(Try it)
Copy out exactly the lines below that run from the one holding "They can include" to the one holding "H -2.204 -0.268 -2.194", keeping both of those lines and no others.

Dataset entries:
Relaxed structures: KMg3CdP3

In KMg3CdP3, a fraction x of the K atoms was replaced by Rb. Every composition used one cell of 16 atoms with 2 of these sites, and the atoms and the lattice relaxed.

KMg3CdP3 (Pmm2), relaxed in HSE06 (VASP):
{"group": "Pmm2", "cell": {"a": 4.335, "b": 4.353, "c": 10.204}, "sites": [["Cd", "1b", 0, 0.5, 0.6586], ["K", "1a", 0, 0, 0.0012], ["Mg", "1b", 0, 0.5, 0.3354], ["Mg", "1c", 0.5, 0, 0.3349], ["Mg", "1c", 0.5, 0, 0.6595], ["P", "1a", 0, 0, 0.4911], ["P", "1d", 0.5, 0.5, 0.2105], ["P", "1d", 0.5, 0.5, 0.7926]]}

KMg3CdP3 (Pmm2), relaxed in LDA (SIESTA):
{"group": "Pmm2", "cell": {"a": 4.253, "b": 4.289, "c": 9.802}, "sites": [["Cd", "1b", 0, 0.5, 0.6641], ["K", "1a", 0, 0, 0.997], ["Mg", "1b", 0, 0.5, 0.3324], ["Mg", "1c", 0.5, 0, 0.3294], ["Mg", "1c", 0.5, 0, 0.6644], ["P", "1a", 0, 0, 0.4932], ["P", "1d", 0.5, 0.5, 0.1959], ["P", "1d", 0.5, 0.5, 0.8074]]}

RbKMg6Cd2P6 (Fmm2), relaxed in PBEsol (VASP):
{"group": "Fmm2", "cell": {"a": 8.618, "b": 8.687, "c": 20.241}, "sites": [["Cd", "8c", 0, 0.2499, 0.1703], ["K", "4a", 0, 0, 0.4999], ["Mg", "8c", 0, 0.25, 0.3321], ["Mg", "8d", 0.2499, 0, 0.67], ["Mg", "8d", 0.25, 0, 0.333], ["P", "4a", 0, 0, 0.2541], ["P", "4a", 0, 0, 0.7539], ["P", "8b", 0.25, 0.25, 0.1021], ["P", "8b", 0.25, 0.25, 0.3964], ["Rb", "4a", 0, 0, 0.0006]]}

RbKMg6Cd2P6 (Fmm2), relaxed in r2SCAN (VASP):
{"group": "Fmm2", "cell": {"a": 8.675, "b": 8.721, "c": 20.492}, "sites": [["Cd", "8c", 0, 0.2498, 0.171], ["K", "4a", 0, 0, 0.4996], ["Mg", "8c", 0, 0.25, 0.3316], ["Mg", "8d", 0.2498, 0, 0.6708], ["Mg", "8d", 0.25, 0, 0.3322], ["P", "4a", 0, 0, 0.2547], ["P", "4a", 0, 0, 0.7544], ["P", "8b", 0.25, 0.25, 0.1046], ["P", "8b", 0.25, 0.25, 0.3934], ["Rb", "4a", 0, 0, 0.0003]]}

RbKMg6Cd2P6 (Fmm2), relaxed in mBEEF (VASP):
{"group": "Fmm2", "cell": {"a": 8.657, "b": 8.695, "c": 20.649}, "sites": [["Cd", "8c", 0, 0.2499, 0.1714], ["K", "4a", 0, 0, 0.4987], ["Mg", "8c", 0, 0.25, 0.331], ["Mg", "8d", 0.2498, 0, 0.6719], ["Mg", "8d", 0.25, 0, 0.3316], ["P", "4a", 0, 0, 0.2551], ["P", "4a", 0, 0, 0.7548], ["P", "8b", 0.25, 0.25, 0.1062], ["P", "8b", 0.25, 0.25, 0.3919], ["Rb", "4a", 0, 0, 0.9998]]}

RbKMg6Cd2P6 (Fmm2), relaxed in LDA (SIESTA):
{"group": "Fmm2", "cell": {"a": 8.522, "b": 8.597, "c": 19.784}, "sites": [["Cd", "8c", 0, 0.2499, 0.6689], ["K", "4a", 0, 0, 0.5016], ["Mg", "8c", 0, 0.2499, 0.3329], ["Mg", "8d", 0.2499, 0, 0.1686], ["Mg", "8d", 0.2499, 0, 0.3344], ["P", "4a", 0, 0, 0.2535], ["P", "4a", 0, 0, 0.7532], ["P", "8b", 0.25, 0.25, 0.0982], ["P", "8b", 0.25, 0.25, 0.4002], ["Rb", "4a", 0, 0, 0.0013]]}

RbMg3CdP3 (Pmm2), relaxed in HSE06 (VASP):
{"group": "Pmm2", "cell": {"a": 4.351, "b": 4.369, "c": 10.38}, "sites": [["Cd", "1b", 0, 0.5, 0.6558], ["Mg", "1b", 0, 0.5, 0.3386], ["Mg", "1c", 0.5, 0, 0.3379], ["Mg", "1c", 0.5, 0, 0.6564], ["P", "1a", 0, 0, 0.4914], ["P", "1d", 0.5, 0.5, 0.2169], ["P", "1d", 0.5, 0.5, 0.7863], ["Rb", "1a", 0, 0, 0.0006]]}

--

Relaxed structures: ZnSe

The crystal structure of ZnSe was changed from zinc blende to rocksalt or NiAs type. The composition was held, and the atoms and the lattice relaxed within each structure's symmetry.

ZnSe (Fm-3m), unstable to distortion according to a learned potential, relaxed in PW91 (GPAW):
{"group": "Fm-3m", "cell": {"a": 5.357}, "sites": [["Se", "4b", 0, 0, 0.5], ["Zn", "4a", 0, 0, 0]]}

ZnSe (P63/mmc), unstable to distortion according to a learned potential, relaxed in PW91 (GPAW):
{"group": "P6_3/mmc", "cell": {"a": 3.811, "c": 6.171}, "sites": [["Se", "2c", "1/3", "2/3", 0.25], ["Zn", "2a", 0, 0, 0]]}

==

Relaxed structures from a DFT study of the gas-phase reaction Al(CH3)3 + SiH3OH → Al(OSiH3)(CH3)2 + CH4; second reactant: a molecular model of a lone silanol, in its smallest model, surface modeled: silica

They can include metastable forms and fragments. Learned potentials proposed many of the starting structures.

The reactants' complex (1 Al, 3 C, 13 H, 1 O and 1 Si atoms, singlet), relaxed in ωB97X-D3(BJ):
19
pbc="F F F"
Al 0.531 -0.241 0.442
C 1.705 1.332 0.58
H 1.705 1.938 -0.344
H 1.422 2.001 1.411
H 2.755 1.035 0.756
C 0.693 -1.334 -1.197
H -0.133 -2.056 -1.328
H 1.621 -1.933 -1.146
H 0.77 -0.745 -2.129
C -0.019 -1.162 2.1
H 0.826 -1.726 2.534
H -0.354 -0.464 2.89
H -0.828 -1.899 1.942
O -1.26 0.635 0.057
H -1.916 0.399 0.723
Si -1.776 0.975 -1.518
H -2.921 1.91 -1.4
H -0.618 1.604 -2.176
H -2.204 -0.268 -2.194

(Output of the task)
They can include metastable forms and fragments. Learned potentials proposed many of the starting structures.

The reactants' complex (1 Al, 3 C, 13 H, 1 O and 1 Si atoms, singlet), relaxed in ωB97X-D3(BJ):
19
pbc="F F F"
Al 0.531 -0.241 0.442
C 1.705 1.332 0.58
H 1.705 1.938 -0.344
H 1.422 2.001 1.411
H 2.755 1.035 0.756
C 0.693 -1.334 -1.197
H -0.133 -2.056 -1.328
H 1.621 -1.933 -1.146
H 0.77 -0.745 -2.129
C -0.019 -1.162 2.1
H 0.826 -1.726 2.534
H -0.354 -0.464 2.89
H -0.828 -1.899 1.942
O -1.26 0.635 0.057
H -1.916 0.399 0.723
Si -1.776 0.975 -1.518
H -2.921 1.91 -1.4
H -0.618 1.604 -2.176
H -2.204 -0.268 -2.194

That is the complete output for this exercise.